Finland collected 45.1 billion euros in total tax revenue last year according to the latest tax administration data. The tax pot consists of personal income taxes and corporate taxes. Income taxes grew by 1.3 billion euros, representing a 2.9 percent increase compared to the previous year. However, the growth in earned income taxes slowed significantly when examined against the year before last. Tax officials attribute this slowdown to weakened employment conditions affecting wage earners across the country.
Capital income taxes reached 3.6 billion euros total, showing a substantial 10.3 percent increase compared to the previous year. This divergence between earned income and capital income trends reveals important economic patterns. The capital gains tax pot can fluctuate considerably year to year, with large annual changes in realized gains being quite typical according to tax authorities.
Tax refunds reached nearly three billion euros for individual taxpayers last year, while residual taxes or additional tax assessments totaled approximately 1.2 billion euros. The amount of residual taxes grew notably compared to the previous year. Tax officials explain that residual taxes often become payable when individuals have capital income, and the rise in capital income last year partly explains the increase in these additional tax assessments.
The city of Kauniainen in Uusimaa region saw the highest average tax refunds at over 1,500 euros per taxpayer. This affluent municipality's refund patterns reflect its residents' income structures and tax planning strategies.

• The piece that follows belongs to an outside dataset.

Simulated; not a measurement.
{"formula": "NaZn(CO3)(OH)", "space_group": "Pc", "property": "Pockels effect", "method": {"name": "r²SCAN perturbation theory for χ⁽²⁾, the Raman tensors, the Born charges and the vibrations at Γ, in a clamped cell at 0 K and at low optical frequency", "program": "The DFT code, with our own scripts for combining those by Veithen, Gonze and Ghosez's formula", "known_error": "In our tests on ten bulk crystals with gaps over 1.5 eV in r²SCAN, a main entry was typically 16% from the measured one and 0.6 to 1.3 times it, but three or four times off against films of AlN and GaN, and other entries were rougher."}, "notes": ["r is in Voigt's notation, with x along a, y along b and z normal to both. Symmetry gives the entries that aren't listed, and all change sign in the inverted crystal.", "Each largest value is over all polarisations of the light and directions of the field. The field's sense, which isn't given, is the one that makes r positive, and its parts' signs follow that.", "A field E changes the refractive index n by −n³rE/2.", "The groups that contain hydrogen are held in one orientation here. In a real crystal such groups often turn or are disordered, which can average their share of the effect away.", "The electrons' and the ions' parts are given for the six largest entries only.", "r²SCAN can make the gap of an oxide of Zn far too narrow and the electrons' response too large, as in our tests it made ZnO's d₃₃ three times what Zu et al. (arXiv:2304.14532) measured.", "The remaining notes are on the crystal's structure and ground state.", "The gap in r²SCAN is typically 20 to 30% too narrow, by our tests."], "values": {"largest_r_pm_per_V": 3.36, "largest_n3r_pm_per_V": 14.3, "largest_n3r_over_the_permittivity_along_the_field_pm_per_V": 1.88, "of_the_largest_r": {"light_polarised": "along b", "field": "at θ = 19° from z and φ = 0° from x", "electrons_part_pm_per_V": 1.01, "ions_part_pm_per_V": 2.35, "clamped_permittivity_along_the_field": 8.55, "vibrations_that_give_most": [{"frequency_cm-1": 133, "part_pm_per_V": 0.8, "kinetic_energy": "52% on Na and 37% on O"}, {"frequency_cm-1": 71, "part_pm_per_V": -0.53, "kinetic_energy": "41% on Zn, 30% on O and 26% on Na"}, {"frequency_cm-1": 102, "part_pm_per_V": 0.52, "kinetic_energy": "49% on O, 24% on Zn and 24% on Na"}]}, "of_the_largest_n3r_over_the_permittivity": {"light_polarised": "at θ = 67° from z and φ = 75° from x", "field": "at θ = 60° from z and φ = 56° from x", "refractive_index": 1.615, "r_pm_per_V": 3.1, "electrons_part_pm_per_V": 0.96, "ions_part_pm_per_V": 2.14, "clamped_permittivity_along_the_field": 6.96, "vibrations_that_give_most": [{"frequency_cm-1": 120, "part_pm_per_V": 0.33, "kinetic_energy": "40% on Zn, 35% on O and 17% on Na"}, {"frequency_cm-1": 122, "part_pm_per_V": 0.29, "kinetic_energy": "56% on Zn, 29% on O and 13% on Na"}]}, "r_pm_per_V": {"r23": 3.19, "r42": 2.37, "r33": -2.36, "r62": 1.08, "r21": 1.07, "r13": 0.99, "r31": 0.4, "r51": 0.32, "r11": -0.25, "r53": 0.22}, "electrons_parts_pm_per_V": {"r23": 1.05, "r42": 1.02, "r33": -0.74, "r62": 0.06, "r21": 0.04, "r13": 0.01}, "ions_parts_pm_per_V": {"r23": 2.14, "r42": 1.35, "r33": -1.62, "r62": 1.02, "r21": 1.04, "r13": 0.98}, "refractive_indices_for_light_polarised": {"at θ = 81° from z and φ = 0° from x": 1.546, "along b": 1.618, "along c": 1.651}}, "structure": {"cell": {"a": 3.36, "b": 5.452, "c": 9.245, "beta": 98.29}, "sites": [["Na", "2a", 0, 0.1647, 0], ["Zn", "2a", 0.4215, 0.3421, 0.3855], ["H", "2a", 0.8173, 0.0871, 0.2593], ["C", "2a", 0.4619, 0.2862, 0.6756], ["O", "2a", 0.3901, 0.4725, 0.5891], ["O", "2a", 0.4553, 0.313, 0.8143], ["O", "2a", 0.5397, 0.0774, 0.6235], ["O", "2a", 0.907, 0.1859, 0.3466]], "relaxed_in": "r²SCAN", "starting_structure": "a calculated one from the Open Quantum Materials Database"}, "ground_state": {"method": "r²SCAN", "program": "dft", "energy_above_hull_meV_per_atom": 0, "magnetic_order": "none"}, "notes_on_the_results": {"notes": ["The electrons' response keeps r²SCAN's own gap, which is about 4.3 eV on its k-mesh, though a mesh can miss the band edges. The cell is clamped, as above its acoustic resonances, so the part that a piezoelectric strain adds is left out.", "The product n³r is largest for about the same light and field as r."]}, "run_times": {"this_property": ["r²SCAN DFPT Raman tensors and χ⁽²⁾ with their ground state (16 atoms, 30 k-points, 105-point k-mesh for the density and further k-points of its own for the field's response): 24 s on 16 vCPUs (AMD EPYC).", "r²SCAN DFPT Γ-point phonons, permittivity and Born charges with their ground state (16 atoms, 60 k-points, further k-points of its own for the field's response): 42 s on 16 vCPUs (AMD EPYC).", "Together these used 18 vCPU-minutes."]}}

Corporate tax payments totaled seven billion euros last year, representing a 4.8 percent decrease from the previous year. This decline indicates that corporate profitability was somewhat weaker than in the preceding period. Just under one quarter of corporate tax revenue is distributed to municipalities, while the remainder goes to the state. The municipal portion is allocated primarily based on where companies maintain their operations and workforce.
Examined by municipality, Helsinki collected the largest corporate tax share at 415 million euros. The capital city's dominant position reflects its concentration of corporate headquarters and major business operations. Changes in corporate tax revenue affect municipal tax incomes with a time lag, creating budgeting challenges for local governments.
This tax data reveals Finland's evolving economic landscape where capital income grows while employment conditions constrain wage growth. The divergence between corporate tax declines and capital income tax increases suggests profits may be flowing to investors rather than being reinvested in business operations. For international observers, these patterns highlight how Nordic welfare states balance taxation across different income sources while maintaining social services.
Tax authorities will publish detailed 2024 personal and corporate tax data on Wednesday, providing further insights into Finland's economic direction. The complete dataset will show how taxation patterns vary across regions and income groups, informing policy decisions about Finland's tax structure and economic competitiveness.